→ Problem 1: Using the text on electronic parts, explain in one or two sentences why the writer does not spend much time in the shop, despite having planned to restore old electronics.
→ Problem 2: List every supplier that the writer of the text on electronic parts names as a place to buy parts not already on hand.
→ Problem 3:
Answer these from the text on electronic parts:
(a) Which opamp did the writer first get in the early '70s?
(b) How large is the workshop at the writer's home?
(c) How many pins did the chips have that the writer was hand soldering in high end telemetry equipment?

→ Extract to read:
++++++++
I use mostly 1%, although I still have a stock of 5% & 10% from 2W down to 1/8 W in Carbon Comp.

I don't buy parts there. If I don't already have what I need I buy from Digi-Key, MCM or Mouser.

Not really. A couple pieces of component lead and a little solder will take care of that, and I still have a 20,000 foot roll on the shelf.

I didn't get my hands on an opamp until the early '70s and it was a 709. I wasn't impressed. BTW, I still have a couple tube op amps.

Take a look at my website (link is in the header) and you will see that I have a lot of parts. The site only lists maybe 5% of what's on hand. I still have seven work benches and a 1200 sq. ft workshop here at home. I planned to restore old electronics when I had to retire, but my health doesn't let me spend much time in the shop. :(
Tim, I started with used 20% resistors and 10% capacitors salvaged from old radios and TV sets in the early '60s. When I was forced to stop working full time (I'm 100% disabled) I was hand soldering 288 pin chips in high end telemetry equipment as an engineering tech. As far as scrapping true boat anchors, i prefer to rebuild them and scrap modern garbage. I have a National NC-183R and a TS-382 on the bench right now.
++++++++
→ Entries shown:

DFT-LDA run on rhombohedral ordered AlP0.5As0.5 (R3m), +0.75% isotropic strain within the (0001) plane finished: strain-induced change in total energy = 1.309 meV per atom, mean in-plane normal stress in the tension-positive convention = 1.285 GPa
r2SCAN meta-GGA run on GaN, +1% isotropic strain within the (11-20) plane finished: strain-induced change in total energy = 2.864 meV per atom, mean in-plane normal stress in the tension-positive convention = 4.008 GPa
r2SCAN meta-GGA run on monoclinic MgCa2N2 (C2/m), +1% isotropic strain within the (001) plane finished: strain-induced change in total energy = 1.685 meV per atom, mean in-plane normal stress in the tension-positive convention = 1.529 GPa
GFN1-xTB (tight binding) run on Pt, ε_biax = +1% in the (110) plane, all other strains zero finished: strain-induced change in total energy = 4.352 meV per atom, mean in-plane normal stress in the tension-positive convention = 3.508 GPa
rSCAN run on trigonal AlSiP (P3m1), -4.5% isotropic strain within the (0001) plane finished: strain-induced change in total energy = 58.73 meV per atom, mean in-plane normal stress in the tension-positive convention = -10.76 GPa
PET-OMAD-S (machine-learned potential) run on Mg5Y (Cmmm), +3.6% shear strain between [001] and [100] finished: strain-induced change in total energy = 3.010 meV per atom, shearing stress (τ) = 1.121 GPa
HSE06 hybrid DFT run on tetragonal Pd2Ta3 (I4/mmm), -1% isotropic strain within the (001) plane (remark: doubtful) finished: strain-induced change in total energy = 3.121 meV per atom
SevenNet-0 (machine-learned potential) run on tetragonal ScBaGeF (P4/nmm), +2% isotropic strain within the (110) plane finished: strain-induced change in total energy = 4.863 meV per atom, mean in-plane normal stress in the tension-positive convention = 1.528 GPa
DFT (PBEsol) run on monoclinic Zn6S5Te (Cm), [010] axis strained by +2%, remaining dimensions unchanged finished: strain-induced change in total energy = 3.067 meV per atom, uniaxial stress (tension positive) = 2.355 GPa
r2SCAN meta-GGA run on rhombohedral ordered Mg0.2Hg0.6Zn0.2Te (R3m), -1.2% [11-20] uniaxial strain finished: strain-induced change in total energy = 0.643 meV per atom, uniaxial stress (tension positive) = -0.510 GPa
PET-OMat-S (machine-learned potential) run on vacancy-ordered layered perovskite Bi2Cs3Br9, ε_biax = +3% in the (0001) plane, all other strains zero finished: strain-induced change in total energy = 4.324 meV per atom, mean in-plane normal stress in the tension-positive convention = 0.480 GPa
rev-vdW-DF2 run on trigonal ordered In0.5Ga0.5S0.5Se0.5 (P3m1), +0.75% isotropic strain within the (0001) plane finished: strain-induced change in total energy = 0.612 meV per atom, mean in-plane normal stress in the tension-positive convention = 0.602 GPa
DFT (PBEsol) run on Cd2Zn3O5 (Cm), +1.2% uniaxial strain along [100] finished: strain-induced change in total energy = 0.686 meV per atom, uniaxial stress (tension positive) = 1.393 GPa
r2SCAN meta-GGA run on tetragonal ZrGeO4 (I41/amd), +0.5% isotropic strain within the (001) plane finished: strain-induced change in total energy = 0.642 meV per atom, mean in-plane normal stress in the tension-positive convention = 1.731 GPa
DFT (PBEsol) run on tetragonal AlAgMg2Se4 (I-42m), +0.8% isotropic strain within the (001) plane finished: strain-induced change in total energy = 0.461 meV per atom, mean in-plane normal stress in the tension-positive convention = 0.366 GPa
PET-OMAD-S (machine-learned potential) run on tetragonal Al2AgLiSe4 (I-42m), under +5.4% shear between [110] and [001] finished: strain-induced change in total energy = 3.945 meV per atom, shearing stress (τ) = 0.970 GPa
PET-OMat-S (machine-learned potential) run on GaMo2C MAX phase, -1% [1-100] uniaxial strain finished: strain-induced change in total energy = 0.886 meV per atom, uniaxial stress (tension positive) = -2.097 GPa
PET-MAD-S 1.6 (machine-learned potential) run on NbFeSb (F-43m), -1% biaxial strain in the (001) plane finished: strain-induced change in total energy = 4.015 meV per atom, mean in-plane normal stress in the tension-positive convention = -3.720 GPa
Tersoff (force field) run on SiGe (P-6m2), +1% biaxial strain in the (0001) plane, other dimensions held finished: strain-induced change in total energy = 2.838 meV per atom, mean in-plane normal stress in the tension-positive convention = 2.091 GPa
MACE-MPA-0 (machine-learned potential) run on orthorhombic Al3RhIr2 (Cmmm), -2% isotropic strain within the (001) plane finished: strain-induced change in total energy = 11.09 meV per atom, mean in-plane normal stress in the tension-positive convention = -6.351 GPa
BEEF-vdW run on cooperite (PtS), under +2.25% shear between [110] and [001] finished: strain-induced change in total energy = 0.817 meV per atom, shearing stress (τ) = 0.594 GPa
r2SCAN meta-GGA run on rhombohedral SnMg4Se2Te3 (R3m), -1% isotropic strain within the (0001) plane finished: strain-induced change in total energy = 1.640 meV per atom, mean in-plane normal stress in the tension-positive convention = -1.055 GPa
HISS run on tetragonal BiZn4CsAs2 (P4/mmm), [001] axis strained by +2%, remaining dimensions unchanged finished: strain-induced change in total energy = 1.484 meV per atom, uniaxial stress (tension positive) = 0.918 GPa
mBEEF run on hexagonal Hf2S (P63/mmc), +1.2% isotropic strain within the (10-10) plane finished: strain-induced change in total energy = 4.294 meV per atom, mean in-plane normal stress in the tension-positive convention = 3.076 GPa
HSE06 hybrid DFT run on Sn5S2Se2Te (R3m), -2.4% biaxial strain in the (10-10) plane finished: strain-induced change in total energy = 0.307 meV per atom, mean in-plane normal stress in the tension-positive convention = -0.689 GPa
r2SCAN meta-GGA run on orthorhombic GeSi2 (Imma), +1% [010] uniaxial strain finished: strain-induced change in total energy = 1.010 meV per atom, uniaxial stress (tension positive) = 1.613 GPa
MACE-MPA-0 (machine-learned potential) run on hexagonal Ga2S3 (P61), ε_biax = +2% in the (0001) plane, all other strains zero finished: strain-induced change in total energy = 3.847 meV per atom, mean in-plane normal stress in the tension-positive convention = 1.236 GPa
r2SCAN+D3(BJ) run on tetragonal Bi2OS2 (P4/nmm), +3% isotropic strain within the (001) plane finished: strain-induced change in total energy = 22.09 meV per atom, mean in-plane normal stress in the tension-positive convention = 5.208 GPa
r2SCAN+rVV10 run on tetragonal ordered Sc0.25Ga0.25Al0.5N (P-42m), ε_biax = +1.5% in the (001) plane, all other strains zero finished: strain-induced change in total energy = 6.108 meV per atom, mean in-plane normal stress in the tension-positive convention = 5.757 GPa
r2SCAN meta-GGA run on tetragonal GeO2, +1% [001] uniaxial strain finished: strain-induced change in total energy = 1.232 meV per atom, uniaxial stress (tension positive) = 4.443 GPa
MACE-MPA-0+D3(BJ) (machine-learned potential) run on trigonal ScAcTeO6 (P312), -2% [0001] uniaxial strain finished: strain-induced change in total energy = 2.112 meV per atom, uniaxial stress (tension positive) = -2.270 GPa
PET-OMAD-S (machine-learned potential) run on MgCdGe2P3As (P1), +1.5% uniaxial strain along [010] finished: strain-induced change in total energy = 0.988 meV per atom, uniaxial stress (tension positive) = 0.920 GPa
++++++++
→ Answer section 1: The writer's health doesn't allow much time in the shop. Restoring old electronics had been the plan for when retirement came.

→ Answer section 2:
- Digi-Key
- MCM
- Mouser

→ Answer section 3:
(a) A 709
(b) 1200 sq. ft
(c) 288